1 or 2 credits (Spring)
Marxist-Leninist ideology is likely dead within Central and Eastern Europe. The objectives/ends of the communist hypothesis have been exhausted. And yet, the legacy of Leninism lives – not as a theory of social and economic organization, but as a theory of tactics and strategy. In this class, we will look specifically at the following features of the Leninist concept of the political and political practice: the friend/enemy distinction; the leadership theory of the vanguard party; and democratic centralism. After working through Lenin’s own writings, the course will examine various texts from thinkers within Central and Eastern Europe with widely divergent positions on the Leninist legacy: Georg Lukács (Hungarian Marxist philosopher and literary theorist), Slavoj Žižek (Communist Slovenian philosopher, dissident and cultural theorist), Jan Patočka (Czech philosopher and dissident), Leszek Kołakowski (Polish philosopher and dissident), and Boris Groys (Russian/German art theorist and philosopher). In addition to works by these aforementioned authors, the course will examine several recent authoritarian/illiberal/populist political experiments in Central and Eastern Europe, including the rise of Viktor Orbán and Fidesz in Hungary, the Law and Justice government of the Kaczyński brothers in Poland, the rise and fall of Victor Yanukovych and the Party of Regions in Ukraine, among others.

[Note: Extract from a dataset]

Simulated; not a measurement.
{"formula": "MgAuGa", "space_group": "P-62m", "property": "relaxed structure and formation energy", "method": {"name": "r²SCAN", "program": "our DFT code", "known_error": "On alloys and other crystals with few anions or none in our tests, it missed measured formation enthalpies by 0.05 eV per atom and volumes by 1.5% on average."}, "notes": ["A learned potential took the relaxation's first steps, and DFT finished it. No distortion of lower symmetry was looked for, except any that an order of spins or orbitals brings, so the crystal may be unstable against one.", "The values with spin–orbit coupling rest on a further run, with no atom moved. All the others leave it out. In our tests on six compounds, our DFT code and VASP differed by 0.01 eV per atom on average in the coupling's effect on the formation energy.", "The hull is built from a list of measured and predicted phases of these elements, in the same method. Most of those were relaxed by a learned potential and then loosely by DFT, which in a few left the potential's cell as it was.", "In our tests the cohesive energies of 22 transition metals missed by 0.4 eV per atom on average, and a compound carries its elements' errors in proportion.", "The states at the Fermi level are averaged over about 0.1 eV.", "A label such as Au1 counts that element's sites, in the structure's order.", "The formation energy is relative to hcp Mg, fcc Au and α-Ga."], "values": {"formation_energy_eV_per_atom": -0.447, "energy_above_hull_meV_per_atom": 0, "cohesive_energy_eV_per_atom": 3.1, "band_gap_eV": 0.0, "states_at_fermi_level_per_eV_per_atom": 0.27, "unenhanced_sommerfeld_coefficient_mJ_per_K2_per_mol_of_atoms": 0.63, "density_g_per_cm3": 9.11, "volume_Å3_per_atom": 17.68, "magnetic_order": "none", "formation_energy_with_spin_orbit_eV_per_atom": -0.468, "band_gap_with_spin_orbit_eV": 0.0, "states_at_fermi_level_with_spin_orbit_per_eV_per_atom": 0.26, "dimensions_of_bonding": 3, "is_polar": false, "nearest_neighbours_Å": {"Au–Ga": 2.66, "Mg–Au": 2.81}, "neighbours": {"Mg": "5 Au (1 at 2.81 and 4 at 2.85 Å), 6 Ga (2 at 2.99 and 4 at 3.05 Å) and 2 Mg at 3.40 Å", "Au1": "6 Ga at 2.68 Å and 3 Mg at 2.81 Å", "Au2": "3 Ga at 2.66 Å and 6 Mg at 2.85 Å", "Ga": "4 Au (2 at 2.66 and 2 at 2.68 Å) and 6 Mg (2 at 2.99 and 4 at 3.05 Å)"}, "shortest_distances_of_other_pairs_Å": {"Au–Au": 3.4, "Ga–Ga": 3.4}, "lowest_mixture_of_other_formulas": [{"formula": "MgAuGa2", "space_group": "Cmcm", "share_of_atoms": 0.667, "formation_energy_eV_per_atom": -0.314, "structure_is_from": "Alexandria"}, {"formula": "MgAu", "space_group": "Pm-3m", "share_of_atoms": 0.333, "formation_energy_eV_per_atom": -0.61, "structure_is_from": "the Materials Project"}], "energy_above_that_mixture_meV_per_atom": -34}, "measured": ["Measured at an unlisted temperature: a = 7.368 Å and c = 3.374 Å (Smetana et al., Acta Crystallographica C, 2014; COD 2019455). The relaxed volume is 0.3% larger. In the measured cell, the relaxed fractional coordinates put every atom within 0.02 Å of its measured place.", "Measured: volume 17.62 Å³/atom (296 K, diffraction)."], "structure": {"cell": {"a": 7.351, "c": 3.4}, "sites": [["Mg", "3f", 0.3829, 0, 0], ["Au", "1a", 0, 0, 0], ["Au", "2d", "1/3", "2/3", 0.5], ["Ga", "3g", 0.7182, 0, 0.5]], "relaxed_in": "r²SCAN", "before_relaxation": {"source": "a measured one from the Crystallography Open Database", "space_group": "P-62m", "cell": {"a": 7.368, "c": 3.374}, "sites": [["Mg", "3f", 0.3848, 0, 0], ["Au", "1a", 0, 0, 0], ["Au", "2d", "1/3", "2/3", 0.5], ["Ga", "3g", 0.7184, 0, 0.5]]}}, "notes_on_the_results": {"notes": ["Another structure of this formula, one built by analogy with a form of CaAuGa, in space group Pnma, lies 5 meV per atom above the crystal, which counts as a tie, and its volume is about 2% larger.", "The relaxed crystal is itself among the listed phases, one from the Materials Project, and the Materials Project or the COD lists a sample in its space group.", "No lower state came from starting with parallel spins."]}, "run_times": {"relaxation_and_ground_state": ["Our DFT code, r²SCAN single point, 5 runs (9 atoms): from 8 s (275 k-points, light settings) to 93 s (275 k-points, spin-polarised, light settings) on 4 vCPUs, summing to 3.0 min.", "Our DFT code, r²SCAN relaxation (9 atoms, 275 k-points, 5 steps): 55 s on 4 vCPUs (Intel Xeon 6975P-C).", "Our DFT code, r²SCAN single point with band energies (9 atoms, 324 k-points, bands at 140 k-points): 38 s on 4 vCPUs (Intel Xeon 6975P-C).", "Our DFT code, r²SCAN single point with density of states (9 atoms, 144 k-points, 1,152-point k-mesh for the density of states): 40 s on 4 vCPUs (Intel Xeon Platinum 8488C).", "Our DFT code, r²SCAN+SOC single point with density of states (9 atoms, 144 k-points, 1,152-point k-mesh for the density of states): 39 s on 16 vCPUs (AMD EPYC).", "Together these used 31 vCPU-minutes."]}}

These contemporary topics will be explored through journalistic sources and short documentary films, which we will discuss in light of assigned readings to explore possible transformations and transpositions of Leninist concepts in contemporary political life within the region.             

Prerequisite: PHI 111 , POL 101 , or second-year standing.
Note: Dates: February 2 to February 27. Short course deadlines apply.